Mrs. Sherman writes:
I agree, the best response is an unfriendly exit. Over the years I have learned that the reason these types of people treat us badly is because we let them do it. If they see we are going to sit still and take the abuse, they will keep doing it, as we have given them that permission and that freedom. We must remove their freedom to do this and give them the message that we are not giving them the go-ahead to assault our sensibilities.
Most people just want to get through the course without a lot of fuss. They do not go to college to cause an uproar. (The colleges prepare them, instead to go out into normal places like churches, homes, etc. and create their programmed uproar). Consequently, they sit there in embarrassed silence and say nothing, knowing it would erupt into an unpleasant showdown if they said anything.
What I have noticed is that if anyone gave any sort of resistance, the perpetrator will be so rattled, he won’t be too quick to instigate it again. Each time they utter a falsehood, someone in the class ought to give them, to use an old expression, the business. Give them the business and expose them.
When I was homeschooling my sons, we engaged in pretend debates where one person would throw out ridiculous statements and the other would correct them. It might be helpful if students who are disturbed by this polluting and pushy information in classrooms, to get feedback from like-minded people at home or online, as to what are the most effective responses.
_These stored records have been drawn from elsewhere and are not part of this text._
ML-r2SCAN with HSE06's shift predicts that non-crystalline Zr0.58La0.42OxNy (N/(N+O) = 0.34) (remark: a learned potential made the glass; this method failed a lab check) has an estimated E_g (Tauc) of 3.27 eV.

ML-r2SCAN with HSE06's shift gives non-crystalline Sn0.63In0.23Ga0.14O1.815 (remark: a learned potential made the glass; this method failed a lab check) an estimated E_g (Tauc) of 2.24 eV.

ML-r2SCAN with HSE06's shift gives non-crystalline Bi20Sb15Se56Te9 (remark: a learned potential made the glass; this method failed a lab check) an estimated E_g (Tauc) of 1.21 eV.

ML-r2SCAN with HSE06's shift gives non-crystalline SiO2-PbO (49 mol% PbO, balance SiO2) (remark: a learned potential made the glass; this method failed a lab check) an estimated E_g (Tauc) of 3.94 eV.

ML-r2SCAN with HSE06's shift predicts that amorphous Ge71N15Ca14 oxide (remark: a learned potential made the glass; this method failed a lab check) has an estimated E_g (Tauc) of 4.52 eV.

ML-r2SCAN with HSE06's shift predicts that non-crystalline Bi2O3-P2O5 (43 mol% P2O5, balance Bi2O3) (remark: a learned potential made the glass; this method failed a lab check) has an estimated E_g (Tauc) of 4.19 eV.

ML-r2SCAN with HSE06's shift gives non-crystalline Ge0.65Li0.35OxNy (N/(N+O) = 0.48) (remark: a learned potential made the glass; this method failed a lab check) an estimated E_g (Tauc) of 3.61 eV.

ML-r2SCAN with HSE06's shift gives amorphous Al55Pt38Ge7 oxide (remark: a learned potential made the glass; this method failed a lab check) an estimated E_g (Tauc) of 4.16 eV.

ML-r2SCAN with HSE06's shift gives non-crystalline Al0.63Hf0.2Mg0.11Si0.06OxNy (N/(N+O) = 0.09) (remark: a learned potential made the glass; this method failed a lab check) an estimated E_g (Tauc) of 5.16 eV.

ML-r2SCAN with HSE06's shift predicts that non-crystalline TiO2-Al2O3-ZrO2 (25 mol% Al2O3 and 22.5 mol% ZrO2, balance TiO2) (remark: a learned potential made the glass; this method failed a lab check) has an estimated E_g (Tauc) of 4.26 eV.

ML-r2SCAN with HSE06's shift gives non-crystalline B2O3-SrO (47.1 mol% B2O3, balance SrO) (remark: a learned potential made the glass; this method failed a lab check) an estimated E_g (Tauc) of 6.42 eV.

ML-r2SCAN with HSE06's shift predicts that non-crystalline Ge32Se65Te3 (remark: a learned potential made the glass; this method failed a lab check) has an estimated E_g (Tauc) of 1.54 eV.

ML-r2SCAN with HSE06's shift predicts that non-crystalline Ag12Ge9In14Te65 (remark: a learned potential made the glass; this method failed a lab check) has an estimated E_g (Tauc) of 0.47 eV.

ML-r2SCAN with HSE06's shift gives non-crystalline Y2O3-ZrO2-HfO2-SiO2 (30.3 mol% ZrO2, 23.4 mol% HfO2 and 8.3 mol% SiO2, balance Y2O3) (remark: a learned potential made the glass; this method failed a lab check) an estimated E_g (Tauc) of 5.39 eV.

ML-r2SCAN with HSE06's shift gives amorphous W48Ta41Ti11 oxide (remark: a learned potential made the glass; this method failed a lab check) an estimated E_g (Tauc) of 4.09 eV.

ML-r2SCAN with HSE06's shift gives amorphous Al64Ta36 (remark: a learned potential made the glass; this method failed a lab check) an estimated E_g (Tauc) of 2.72 eV.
A fitted model's guesses (not simulated directly):

We ran ML-r²SCAN on the (2 2 1) facet of ZnAl3 intermetallic (Pm-3m) and found that its WF is 4.1 eV.

We ran an ML model of a dielectric-dependent hybrid with spin–orbit coupling on the Sr0.5Pb0.5Hf0.25Ge0.75O3/YAl0.75In0.25O3 heterojunction, strained to Sr0.5Pb0.5Hf0.25Ge0.75O3 (001) (remark: this method failed a lab check) and found that its valence band lineup (Sr0.5Pb0.5Hf0.25Ge0.75O3 measured from YAl0.75In0.25O3) is 0.9 eV.

When the (2 0 1) facet of ErZnAsO (P4/nmm) is calculated with ML-RPBE, the DFT (RPBE) adsorption energy for H* is 0.5 eV.

We ran ML-r2SCAN+rVV10 on Ga2TeS5 (P1) (remark: without LO-TO splitting) and found that its top zone-centre optical mode is 410 cm^-1.

We ran ML-r2SCAN+rVV10 on (TeO2)0.515(SiO2)0.454(B2O3)0.031 glass (remark: a learned potential made the glass) and found that its formation energy relative to the pure elements is -1.9 eV per atom.

We ran ML-r2SCAN+rVV10 with HSE06 band edges on I4/mmm Hf3Te2(001) on I41/a BaWO4(001) (remark: this method failed a lab check) and found that its n-type barrier height is 2.5 eV.

We ran ML-r2SCAN+rVV10 on Ta13Ge56As31 glass (at.%) (remark: a learned potential made the glass) and found that its density is 6.5 g/cm3.

We ran ML-r²SCAN on the Pb3Ni/a-SiO2 interface (remark: a learned potential made the glass; this method failed a lab check) and found that its Φm,eff is 3.9 eV.

We ran ML-r2SCAN+rVV10 with HSE06 band edges on tungsten(110)/Sn-terminated strontium stannate (010) (orthorhombic perovskite type) and found that its n-type barrier height is 0.3 eV.

When Mg2AlSc3S8 (magnesium aluminum scandium sulfide) (R-3m) is calculated with ML-r²SCAN, the effective mass of holes is 1.2 m₀.

We ran ML-RPBE on the (10-11) facet of Os3Se8 (osmium selenide) (R-3) and found that its OH adsorption energy (RPBE) is 0.5 eV.

When BaDy2Tl4Ge2Au8 (R3m) is calculated with ML-r²SCAN, the bulk modulus is 66 GPa.

We ran an ML model of a dielectric-dependent hybrid with spin–orbit coupling on the β-Al1.25In0.25Ga0.5O3/β-Al0.25In0.5Ga1.25O3 heterojunction, strained to β-Al0.25In0.25Ga1.5O3 (001) (remark: this method failed a lab check) and found that its conduction band lineup (β-Al0.25In0.5Ga1.25O3 measured from β-Al1.25In0.25Ga0.5O3) is -0.8 eV.

We ran ML-r2SCAN+rVV10 on CsMgGeS4 (P2_1/c) and found that its conduction-band effective mass is 1.6 m₀.

We ran ML-r2SCAN+rVV10 with HSE06 band edges on rhombohedral aluminum fluoride (01-12) deposited on tetragonal potassium tetrachloroplatinate (111) and found that its valence band lineup (AlF3 measured from K2PtCl4) is -6.0 eV.

We ran ML-PBEsol with spin–orbit coupling on Ga3W intermetallic (Iba2) and found that its ρ(300 K) is 39 micro-ohm cm.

If you do decide to respond with something other than a walk-out, remember that the things you say can also be learning moments for the professors, so load your answers (acquired from your consultation with others) a bit with extra information that the teachers do not usually confront.
Mrs. Sherman adds:
The silent treatment or the cutting-off of communication from those who would “thought-assault” us, is an affective technique. Years ago when the web was new, trolls hounded the message boards and made people’s experience with the web very unhappy. Through cutting them off and also refuting them constantly, they no longer lord it over the web as they once did. We’ve learned a lot from dealing with them, and have worn a lot of them out by consistently reprimanding them or deleting them. These textbooks and teachers ought to be deleted, and walking out is like banning them. One of the professors of a class I know of, whose students did not sit there and “take it” said that among the staff, his class was known as “the whining class.” Not that they actually whined, but they refuted the teachings. One young man told his professor that he was outraged to have paid a sum of $65,000 to listen to such nonsense, and that he had sacrificed a lot in order to attend University. There was a decided difference in the things that went on in that class, as a result of these so-called whiners.